Optimization of pocket doped SOI TFET and analysis of interfacial trap charges

Abstract

This paper investigates the optimization of various parameters in the design of silicon-on-insulator (SOI) tunnel field-effect transistor (TFET) with pocket doping (PD-SOI TFET). By performing comprehensive simulations using Sentaurus TCAD and incorporating appropriate models, we systematically studied the effects of optimizing channel length (L_CH), channel thickness (t_CH), oxide thickness (t_ox), pocket doping length (L_PD), pocket doping material (PD_m), and source/channel material. Our results show that there is an optimal design parameter for a channel length of 40 nm, a channel thickness of 10 nm, an oxide thickness of 2 nm, a pocket doping length of 2 nm, and the pocket doping material like germanium (Ge).
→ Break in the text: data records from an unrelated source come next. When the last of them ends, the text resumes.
DFT results

compound, space group, theory, atomic volume [Å³ per atom]
C26H32N2, P-1, r²SCAN+rVV10, 8
Cs3Gd2Cl9, R-3c, r²SCAN+rVV10, 32
monoclinic Sc4CoIr, C2/c, DFT-r2SCAN, 20
Hf3Fe2Ni, P4/mmm, DFT-r2SCAN, 16
LiFeV(PO4)2F2, P1, r²SCAN+U, 11
tetragonal Zr3Tc2Al, P4/mmm, DFT-r2SCAN, 18
hexagonal LaTiB4, P6/mmm, DFT-r2SCAN, 11
tetragonal Y2CuZn7, P-4m2, DFT-r2SCAN, 17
Crystal  Symmetry  Theory  Volume [Å³ per atom]
RbCsBrI  I4/mmm, no. 139  DFT-PBEsol  40.0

Using Si as the source and Ge as the channel material, the device shows better performance. Additionally, the optimized PD-SOI TFET's interface trap charges have been studied. The existence of interface traps has an impact on the device's performance. In comparison to negative ITCs, positive ITCs provide higher electron band-to-band generation rate (eBTBT). For positive ITCs, the electric field yields larger values in the normal component, and for negative ITCs, higher values in the parallel component. The subthreshold slope degrades for positive ITCs and slightly reduces for negative ITCs. Further, the device’s performance is analyzed through studying the impact of interface traps on various analog/RF parameters including the Total gate capacitance (C_gg), Gate to source capacitance (C_gs), Gate to drain capacitance (C_gd), transconductance (g_m), and cut-off frequency (f_T). Also, the linearity and distortion parameters have been analyzed in form of VIP2, VIP3, IIP3 and IMD3.